In January 1997, Liz and I spent a month in Cochin, South India to take a Spice Sabbatical in preparation for opening Herbie’s Spices on the 7th of July 1997 – 20 years ago.
Cardamom remains one of my favourite spices, therefore it seems appropriate to share this experience with you, one that I wrote about in my book Spice Travels that was published in 2001.
The Indian Spices Board had arranged for one of their colleagues to accompany us into the cardamom hills, where we would see extensive cardamom (Eletaria cardamomum) plantations, a cardamom auction, and the Periyar wildlife sanctuary at Thekkady. After three weeks in Kochi by the coast, we were looking forward to getting up to some high country, where it would be a little cooler.
The day got off to a typical start with Mr. Palanichamy (he said to just say Palliswarmy) and driver arriving to collect us at nine in the morning. Mr.P suggested we visit a tea plantation at Munnar, north east of Kochi, on our way to the cardamom hills, however when we mentioned how much we were looking forward to seeing the cardamom auction at Vandanmedu, he said “Oh, that will be over by 12:30 so we’ll miss it.” From our appalled silence Mr.P gathered this was not good news, so he stopped at a Spices Board office and phoned ahead to ask them to delay the proceedings as long as possible.
The driver stepped on the gas, no mean feat on the rutted, monsoon washed away roads, that seem only to be repaired just in time for the next monsoon to wreak its havoc. During the wet season, three metres of rain falls in these hills and one can only imagine the force of the torrents formed from the runoff. We turned off onto a short-cut that would by-pass the tea plantation and hopefully get us to the auction sooner rather than later. Sections of this road were more holes than surface, and we wondered whether the ‘short-cut’ was turning into a ‘long-cut’. The Ambassador (India’s own car, made with Morris Oxford tooling acquired when they stopped making them in England) stalwartly chugged up the steep winding road, the driver having to stop and change into first gear as we negotiated the deep ruts formed in the road at every hairpin bend.
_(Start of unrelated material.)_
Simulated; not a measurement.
{"formula": "La4Rh8P9", "space_group": "Cmcm", "property": "plasma frequency and Fermi velocity", "method": {"name": "r²SCAN", "program": "The DFT code and BoltzTraP2 26.3.1", "known_error": "In our tests on 28 metals, its plasma frequencies missed the measured ones by 13% in the median and were mostly too high, most of all in the magnets Fe and FeSn, at 1.7 and 2.6 times the measured."}, "notes": ["BoltzTraP2 interpolated the bands from 2616 irreducible k-points. The sums over the Fermi surface are at 300 K, without spin–orbit coupling. The plasma frequency is Drude's, unscreened. All electrons are taken to have one mean free path λ, which isn't calculated. Correlations that make electrons heavier are left out."], "structure": {"cell": {"a": 13.069, "b": 19.027, "c": 5.789}, "sites": [["La", "4c", 0, 0.1115, 0.25], ["La", "4c", 0, 0.6398, 0.25], ["La", "8g", 0.2252, 0.3644, 0.25], ["Rh", "4c", 0, 0.2914, 0.25], ["Rh", "4c", 0, 0.8159, 0.25], ["Rh", "8e", 0.1807, 0, 0], ["Rh", "8e", 0.3944, 0, 0], ["Rh", "8g", 0.2433, 0.6968, 0.25], ["P", "4c", 0, 0.4272, 0.25], ["P", "8g", 0.0798, 0.9362, 0.25], ["P", "8g", 0.2176, 0.5705, 0.25], ["P", "16h", 0.1242, 0.2408, 0.5021]], "relaxed_in": "r²SCAN", "starting_structure": "a measured one from the Crystallography Open Database"}, "values": {"plasma_frequency_eV": 1.88, "rms_fermi_velocity_1e5_m_per_s": 2.45, "resistivity_times_mean_free_path_1e-16_ohm_m2": 37.9, "lowest_plasma_frequency_eV": 1.24, "highest_plasma_frequency_eV": 2.32, "resistivity_times_mean_free_path_along_best_axis_1e-16_ohm_m2": 25.8, "resistivity_times_mean_free_path_along_worst_axis_1e-16_ohm_m2": 84.4}, "ground_state": {"method": "r²SCAN", "program": "dft", "energy_above_hull_meV_per_atom": 0, "magnetic_order": "none"}, "notes_on_the_results": {"notes": ["The plasma frequency is 2.32 eV along c, 1.91 along a and 1.24 along b, with a root mean square of 1.88. On their own k-mesh, these sums have 0.39 states per eV and atom at the Fermi level.", "The resistivity times λ is 25.8 × 10⁻¹⁶ Ω m² along c, 35.0 along a and 84.4 along b, with a harmonic mean of 37.9."]}, "run_times": {"this_property": ["r²SCAN single point with band energies, 17 runs (42 atoms, 72 k-points): from 43 s (bands at 27 k-points) to 4.8 min (bands at 481 k-points) on 16 vCPUs (AMD EPYC), summing to 59 min.", "BoltzTraP2, band interpolation and Boltzmann transport, 6 runs (42 atoms): from 2 s (12 bands, 60 irreducible k-points) to 45 s (13 bands, 2,616 irreducible k-points) on 4 vCPUs (AMD EPYC), summing to 67 s.", "Together these used 16 vCPU-hours."]}}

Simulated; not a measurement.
{"formula": "BaSrIn2Sn2", "space_group": "P6_3/mmc", "property": "Mössbauer parameters", "of": {"nucleus": "119Sn"}, "method": {"name": "r²SCAN", "program": "dft", "known_error": "In our tests its isomer shifts missed 27 measured ones by 0.12 mm/s on average, and its splittings were typically a quarter off, and too large for tin(II)."}, "notes": ["The parameters are for atoms at rest. Velocities are for the γ ray of 23.87 keV. The splitting has the sign of eQVzz, for the excited level's tabulated quadrupole moment Q of −132 mb (Stone, IAEA, INDC(NDS)-0833, 2021).", "The isomer shift is against CaSnO₃ or SnO₂, from the density at the nucleus by a straight line that is fitted to the measured shifts of 27 sites. How well it ranks similar crystals hasn't been tested.", "Spin–orbit coupling is left out, which can move the gradients at and beside In and Sn. In our tests it moved some heavy elements' by next to nothing, and Bi's in Bi₂Se₃ by over half."], "caution": "The crystal's structure or ground state is in some doubt; see the notes after the results.", "structure": {"cell": {"a": 4.841, "c": 19.801}, "sites": [["Ba", "2b", 0, 0, 0.25], ["Sr", "2a", 0, 0, 0], ["In", "4f", "1/3", "2/3", 0.1472], ["Sn", "4f", "1/3", "2/3", 0.6051]], "relaxed_in": "r²SCAN", "starting_structure": "a calculated one from the Open Quantum Materials Database"}, "values": {"sites": {"Sn": {"isomer_shift_mm_per_s": 2.0, "quadrupole_splitting_mm_per_s": 0.45, "Vzz_1e21_V_per_m2": -5.47, "asymmetry": 0, "Vzz_axis": "along c"}}}, "ground_state": {"method": "r²SCAN", "program": "dft", "energy_above_hull_meV_per_atom": 30, "magnetic_order": "none"}, "notes_on_the_results": {"notes": ["By Löwdin's projections, Sn's valence shell holds 1.31 s and 2.91 p electrons, of which the p orbital along the axis of Vzz holds 1.06 electrons, and the two across it 0.92 each on average. These counts move charge from anions to cations, so they compare only between sites with like neighbours, and to about 0.03 electron. In our tests an imbalance of under 0.2 electron followed the gradient poorly. In a few test crystals an s electron was worth about +3.6 mm/s of shift, and a p electron −0.4.", "The remaining notes are on the crystal's structure and ground state.", "The crystal lies 30 meV per atom above another structure of this formula, one from OQMD in space group P6_3/mmc too but with its atoms arranged differently."]}, "run_times": {"this_property": ["r²SCAN single point with electric field gradients (12 atoms, 676 k-points): 12 s on 16 vCPUs (AMD EPYC).", "r²SCAN single point with electric field gradients (12 atoms, 300 k-points): 20 s on 4 vCPUs (AMD EPYC).", "r²SCAN single point (12 atoms, 300 k-points): 31 s on 4 vCPUs (AMD EPYC).", "Together these used 6.6 vCPU-minutes."]}}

The agony of the climb (the radiator boiled once and we had to stop for half an hour while it cooled) was almost compensated for by the beauty of the scenery. Each sharp, precipitous bend would reveal a tantalising distant vista of rolling tropical hills seen through tall, vine-laced trees. Every now and then a far-off clearing would appear, and in it a large Portuguese-style church, sitting among the tangle of jungle, like an apparition from Lost Horizons.
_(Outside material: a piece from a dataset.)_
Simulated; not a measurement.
{"formula": "La3Sc", "space_group": "I4/mmm", "property": "optical response and colour of a metal", "method": {"name": "r²SCAN", "program": "dft", "known_error": "In our tests on 21 metals, its reflectance near 633 nm missed the measured one by 4 percentage points in the median, but by 19 to 28 in copper, TiN and AuAl₂, and in an earlier test by 38 in VN."}, "notes": ["The spectrum is that of independent particles, without local fields or spin–orbit coupling. The free electrons' damping isn't calculated, but taken as 0.1 eV. The transitions between bands are smeared by 0.1 eV, and their lifetimes, which would smooth peaks and dips, are left out.", "A reflectance is a flat surface's at normal incidence, and the colour is that of its mirror reflection in daylight. They and ε are means over polarisations. The film is free-standing and has that mean ε, and the sunlight is AM1.5G. The sphere is far smaller than the wavelength, and a value for a range is a mean over photon energy.", "r²SCAN misplaces the f levels of La, so the transitions from or to them are unreliable.", "The lowest plasmon is taken as the first energy at which ε₁ rises through zero with an ε₂ under 2, or under 5 if that zero is sharp. The strongest peak of energy loss can lie far higher. Over 8 eV ε₁ often grazes zero, so the plasmon can be many eV wide, and another zero could have counted. Its energy hasn't been tested against measurement."], "structure": {"cell": {"a": 5.083, "c": 10.37}, "sites": [["La", "2a", 0, 0, 0], ["La", "4d", 0, 0.5, 0.25], ["Sc", "2b", 0, 0, 0.5]], "relaxed_in": "r²SCAN", "starting_structure": "a calculated one from the Materials Project"}, "values": {"unscreened_plasma_energy_of_free_electrons_eV": 3.78, "least_unscreened_plasma_energy_over_polarisations_eV": 3.55, "polarisation_of_plasmon_and_onset": "none, as they are those of the mean ε", "lowest_plasmon_eV": 10.24, "interband_onset_eV": null, "reflectance_percent": {"450 nm": 69, "550 nm": 71, "633 nm": 71, "650 nm": 71}, "permittivity_at_633_nm": {"ε1": -16, "ε2": 23}, "interband_ε2": {"0.5 eV": 122, "0.75 eV": 78, "1 eV": 53, "1.25 eV": 39, "1.5 eV": 33, "2 eV": 21, "3 eV": 8.4, "5 eV": 3.9}, "plasmonic_quality_−ε1/ε2_at_633_nm": 0.7, "colour_CIELAB": {"L*": 87, "a*": 0, "b*": 1, "C*": 1}, "sunlight_absorbed_by_an_opaque_piece_percent": 28, "daylight_through_a_10_nm_film_percent": 20, "width_of_hyperbolic_range_eV": 0.0, "absorption_of_a_small_sphere_in_water_um2_per_um3": {"400 to 700 nm": 14, "700 to 1350 nm": 3.4}, "mean_interband_ε2_from_800_to_2500_nm": 60}, "ground_state": {"method": "r²SCAN", "program": "dft", "energy_above_hull_meV_per_atom": 52, "magnetic_order": "none"}, "notes_on_the_results": {"notes": ["The free electrons' plasma energy is 3.78 eV (3.9 across c and 3.6 along c). With the transitions between bands, the lowest plasmon lies at 10.24 eV, where the mean ε₁ rises through zero and ε₂, with the free electrons' part, is 0.50. By axis, the lowest plasmons are: none under 8 eV across c and 7.52 eV along c.", "Up to 8 eV, the mean ε₂ of the transitions between bands has a local peak of 1.7 at 7.8 eV. It is already over 1 at 0.3 eV, the lowest energy that is looked at, so no onset is given. A clear window, in which it stays under 1 just above the plasmon, is looked for only where the plasmon lies under 5 eV.", "The absorption of a small sphere of it in water has no strong, clear peak between 0.5 and 5 eV, but rises to 134 μm² per μm³ by 5 eV. The sphere's plasmon needs ε₁ near −3.5 and a small ε₂."]}, "run_times": {"this_property": ["r²SCAN single point with independent-particle optics (4 atoms, 432 k-points, 102 bands, k·p interpolation between the k-points): 43 s on 4 vCPUs (AMD EPYC)."]}}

We passed through small villages, bustling hives of activity with women fetching and carrying impossible loads, while indolent youths and cigarette smoking menfolk sat idly passing the time of day. An Ambassador had been pushed off the road for repairs, a tarpaulin laid out on the ground beside it. Eight men were standing around the car with its bonnet up, and what looked like every greasy mechanical component from its engine bay was regurgitated all over the tarp. Every one of the eight gazed contemplatively at the array of shafts, cogs, gears, piston rings, washers, brackets, ball bearings and hoses, as if willing them to magically re-assemble themselves. I peered out the back window as we sped past in a cloud of dust, and wondered which head-scratching aspiring mechanic would be the first to make a move.
As we drove into Vandanmedu we could smell the distinct camphorous, eucalyptus-like aroma of cardamom in the air.